═══ Document passage ═══

Family and friends bought toys and clothes for the newborn. The couple visited their soon-to-be daughter and took photos together.
And then a representative from CPS called to tell them that they would not be able to take the baby home. Forrest County Youth Court Judge Mike McPhail was denying them the opportunity.
“You’re not going to get that baby,” the caseworker said with a raised voice according to Ashley.
The excuse the judge used was that he wanted the baby to stay in Forrest County. CPS has a rule requiring foster children to be placed within 50 miles of the county the child is from. The couple live within 50 miles of Forrest County.
LaNisha, however, is an active duty military member and the couple will be moving to New Mexico in May for her assignment. The CPS rule would not apply after the baby was officially adopted.
“We already told them we would stay behind until the adoption is finalized. We would do anything we need to do. We would move into an apartment in Forrest County if that’s the case,” Ashley told the Clarion Ledger.
She says the two weren’t allowed to argue their case before CPS administrators. Instead, the office stopped returning phone calls and wouldn’t meet with them at the local office.
“Everyone was ignoring us,” Ashley said. “We were waiting for over an hour, sitting in the (Forrest County CPS) office with someone who didn’t know what was going on. The social worker said she didn’t understand why and said this has never happened before.”
Mississippi’s ban on same-sex adoptions was struck down by a federal judge in 2016, saying it was unconstitutional because it “obviously targets married gay couples and limits their rights.”
In a separate case, the state supreme court ruled that Mississippi had to allow a lesbian couple to divorce. Former justice Jess Dickinson, wrote the dissent arguing that the US Supreme Court’s decision in favor of marriage equality had “no basis in the Constitution or (United States Supreme Court) precedent.”
Dickinson is now the newly confirmed CPS Commissioner in charge of the agency that denied the couple their child.

═══

Explore the material:
1 > Decide whether each statement agrees with the article about the couple and CPS. For each, answer yes or no and quote the words that settle it.
(a) The couple's home is more than 50 miles from Forrest County.
(b) The couple will be moving to New Mexico in May.
(c) A federal judge upheld Mississippi's ban on same-sex adoptions in 2016.
2 > Using the article about the couple and CPS, answer these questions.
(a) What did family and friends buy for the newborn?
(b) Which newspaper did Ashley tell that they would stay behind until the adoption is finalized?
(c) Who is the newly confirmed CPS Commissioner?

═══ Records supplied ═══

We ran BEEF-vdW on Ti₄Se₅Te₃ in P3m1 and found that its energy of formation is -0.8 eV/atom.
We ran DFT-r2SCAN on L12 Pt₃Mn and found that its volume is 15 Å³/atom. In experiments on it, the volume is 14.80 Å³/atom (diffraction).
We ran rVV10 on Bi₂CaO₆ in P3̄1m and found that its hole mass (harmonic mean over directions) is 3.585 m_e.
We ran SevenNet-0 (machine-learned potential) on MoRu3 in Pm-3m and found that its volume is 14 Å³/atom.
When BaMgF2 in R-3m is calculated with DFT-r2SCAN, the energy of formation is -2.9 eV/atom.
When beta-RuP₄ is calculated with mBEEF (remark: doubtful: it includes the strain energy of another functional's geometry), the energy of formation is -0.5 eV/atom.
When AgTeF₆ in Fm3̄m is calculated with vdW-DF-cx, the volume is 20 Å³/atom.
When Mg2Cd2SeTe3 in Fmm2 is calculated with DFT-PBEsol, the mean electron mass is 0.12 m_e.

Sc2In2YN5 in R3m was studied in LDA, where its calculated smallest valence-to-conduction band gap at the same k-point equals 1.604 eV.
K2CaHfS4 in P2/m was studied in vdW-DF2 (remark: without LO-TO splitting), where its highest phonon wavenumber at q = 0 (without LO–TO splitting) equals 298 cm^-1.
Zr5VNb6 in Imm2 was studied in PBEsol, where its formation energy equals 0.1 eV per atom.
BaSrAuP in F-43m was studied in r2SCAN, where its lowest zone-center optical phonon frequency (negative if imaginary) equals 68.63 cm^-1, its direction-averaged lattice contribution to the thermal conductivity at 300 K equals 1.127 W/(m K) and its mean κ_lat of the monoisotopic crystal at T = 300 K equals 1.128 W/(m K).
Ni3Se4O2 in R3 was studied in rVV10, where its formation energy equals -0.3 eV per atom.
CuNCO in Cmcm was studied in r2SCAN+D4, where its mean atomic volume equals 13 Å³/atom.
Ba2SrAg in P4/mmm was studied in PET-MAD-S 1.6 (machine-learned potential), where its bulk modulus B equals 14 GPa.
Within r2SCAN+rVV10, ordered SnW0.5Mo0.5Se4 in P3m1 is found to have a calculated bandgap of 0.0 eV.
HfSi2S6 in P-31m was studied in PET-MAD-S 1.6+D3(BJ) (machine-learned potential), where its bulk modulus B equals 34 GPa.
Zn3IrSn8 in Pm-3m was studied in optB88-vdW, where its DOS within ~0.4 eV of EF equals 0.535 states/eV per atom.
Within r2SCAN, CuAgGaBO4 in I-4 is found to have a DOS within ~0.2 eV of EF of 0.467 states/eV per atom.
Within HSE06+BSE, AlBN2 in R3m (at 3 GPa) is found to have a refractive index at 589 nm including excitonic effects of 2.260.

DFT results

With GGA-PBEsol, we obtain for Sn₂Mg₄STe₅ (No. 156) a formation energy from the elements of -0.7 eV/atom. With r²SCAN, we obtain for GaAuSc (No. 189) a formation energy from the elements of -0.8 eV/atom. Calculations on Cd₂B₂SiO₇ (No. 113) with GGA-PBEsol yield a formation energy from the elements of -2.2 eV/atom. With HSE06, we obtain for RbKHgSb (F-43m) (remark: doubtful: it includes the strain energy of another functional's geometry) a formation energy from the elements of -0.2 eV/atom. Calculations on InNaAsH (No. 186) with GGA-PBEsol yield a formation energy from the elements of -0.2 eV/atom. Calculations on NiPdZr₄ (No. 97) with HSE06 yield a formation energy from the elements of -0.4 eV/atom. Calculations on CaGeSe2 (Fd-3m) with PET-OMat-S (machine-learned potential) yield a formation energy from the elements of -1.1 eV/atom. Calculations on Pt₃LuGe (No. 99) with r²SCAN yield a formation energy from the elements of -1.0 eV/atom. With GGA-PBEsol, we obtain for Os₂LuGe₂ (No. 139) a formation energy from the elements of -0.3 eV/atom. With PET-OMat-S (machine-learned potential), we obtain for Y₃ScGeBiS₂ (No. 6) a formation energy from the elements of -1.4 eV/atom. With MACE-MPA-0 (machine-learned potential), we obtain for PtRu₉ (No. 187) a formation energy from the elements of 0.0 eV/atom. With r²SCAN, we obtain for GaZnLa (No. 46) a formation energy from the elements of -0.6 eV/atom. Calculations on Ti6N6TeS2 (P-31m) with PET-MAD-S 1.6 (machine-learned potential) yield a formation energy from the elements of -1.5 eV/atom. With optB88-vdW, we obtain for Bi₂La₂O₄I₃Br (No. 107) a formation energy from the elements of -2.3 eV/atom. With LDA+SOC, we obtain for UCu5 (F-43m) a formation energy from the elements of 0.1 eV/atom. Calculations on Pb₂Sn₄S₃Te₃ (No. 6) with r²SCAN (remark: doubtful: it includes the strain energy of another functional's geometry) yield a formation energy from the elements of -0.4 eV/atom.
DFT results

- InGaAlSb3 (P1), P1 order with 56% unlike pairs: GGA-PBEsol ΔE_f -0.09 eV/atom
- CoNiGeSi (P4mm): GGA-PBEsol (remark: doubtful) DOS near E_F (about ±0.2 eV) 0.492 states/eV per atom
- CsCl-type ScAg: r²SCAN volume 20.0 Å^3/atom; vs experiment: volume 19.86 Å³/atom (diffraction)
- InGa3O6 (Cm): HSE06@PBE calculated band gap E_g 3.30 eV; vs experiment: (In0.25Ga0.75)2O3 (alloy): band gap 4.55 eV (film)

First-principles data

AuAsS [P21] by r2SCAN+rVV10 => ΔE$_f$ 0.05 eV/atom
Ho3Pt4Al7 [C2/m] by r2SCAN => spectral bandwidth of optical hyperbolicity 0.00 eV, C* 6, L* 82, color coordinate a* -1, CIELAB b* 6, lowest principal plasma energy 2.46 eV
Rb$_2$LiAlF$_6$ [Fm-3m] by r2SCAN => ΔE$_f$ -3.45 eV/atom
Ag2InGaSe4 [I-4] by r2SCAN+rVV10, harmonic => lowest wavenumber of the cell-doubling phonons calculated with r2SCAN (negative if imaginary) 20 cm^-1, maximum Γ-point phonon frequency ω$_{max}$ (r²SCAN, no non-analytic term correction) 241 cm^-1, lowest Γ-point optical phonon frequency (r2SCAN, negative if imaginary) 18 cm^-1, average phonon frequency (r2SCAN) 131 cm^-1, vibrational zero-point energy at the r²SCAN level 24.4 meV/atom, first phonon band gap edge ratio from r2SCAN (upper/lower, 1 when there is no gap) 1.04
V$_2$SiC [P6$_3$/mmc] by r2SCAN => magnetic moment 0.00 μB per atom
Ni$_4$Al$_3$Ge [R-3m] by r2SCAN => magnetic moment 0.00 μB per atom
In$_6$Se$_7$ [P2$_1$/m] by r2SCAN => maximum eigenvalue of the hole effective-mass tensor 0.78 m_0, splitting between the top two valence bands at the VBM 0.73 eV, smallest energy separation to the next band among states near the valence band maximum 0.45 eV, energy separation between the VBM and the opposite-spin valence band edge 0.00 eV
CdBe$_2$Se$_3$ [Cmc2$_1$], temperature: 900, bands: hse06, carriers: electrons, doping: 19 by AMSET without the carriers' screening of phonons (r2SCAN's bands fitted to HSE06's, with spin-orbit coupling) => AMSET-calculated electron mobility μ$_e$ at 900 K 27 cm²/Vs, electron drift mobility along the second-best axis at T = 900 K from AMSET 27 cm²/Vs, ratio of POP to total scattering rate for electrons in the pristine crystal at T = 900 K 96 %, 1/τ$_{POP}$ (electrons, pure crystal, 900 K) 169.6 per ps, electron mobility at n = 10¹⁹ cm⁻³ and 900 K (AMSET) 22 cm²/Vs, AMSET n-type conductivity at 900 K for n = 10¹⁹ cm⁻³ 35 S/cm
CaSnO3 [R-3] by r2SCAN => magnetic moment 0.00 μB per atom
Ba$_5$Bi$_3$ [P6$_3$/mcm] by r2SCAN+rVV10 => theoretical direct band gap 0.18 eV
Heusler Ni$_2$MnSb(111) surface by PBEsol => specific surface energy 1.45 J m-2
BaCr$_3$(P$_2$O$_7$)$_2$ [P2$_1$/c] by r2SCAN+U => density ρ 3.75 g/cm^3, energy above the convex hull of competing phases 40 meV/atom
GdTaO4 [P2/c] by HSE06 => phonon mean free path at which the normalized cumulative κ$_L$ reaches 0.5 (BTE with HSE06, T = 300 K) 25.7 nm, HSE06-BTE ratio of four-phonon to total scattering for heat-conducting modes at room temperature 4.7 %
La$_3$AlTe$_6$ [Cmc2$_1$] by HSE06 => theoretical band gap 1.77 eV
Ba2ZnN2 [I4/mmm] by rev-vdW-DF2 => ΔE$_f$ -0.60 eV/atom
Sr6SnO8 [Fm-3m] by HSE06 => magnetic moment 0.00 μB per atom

═══

Task-by-task solutions:
1 >
(a) No: "The couple live within 50 miles of Forrest County."
(b) Yes: "the couple will be moving to New Mexico in May for her assignment"
(c) No: "Mississippi’s ban on same-sex adoptions was struck down by a federal judge in 2016"

2 >
(a) Toys and clothes
(b) The Clarion Ledger
(c) Jess Dickinson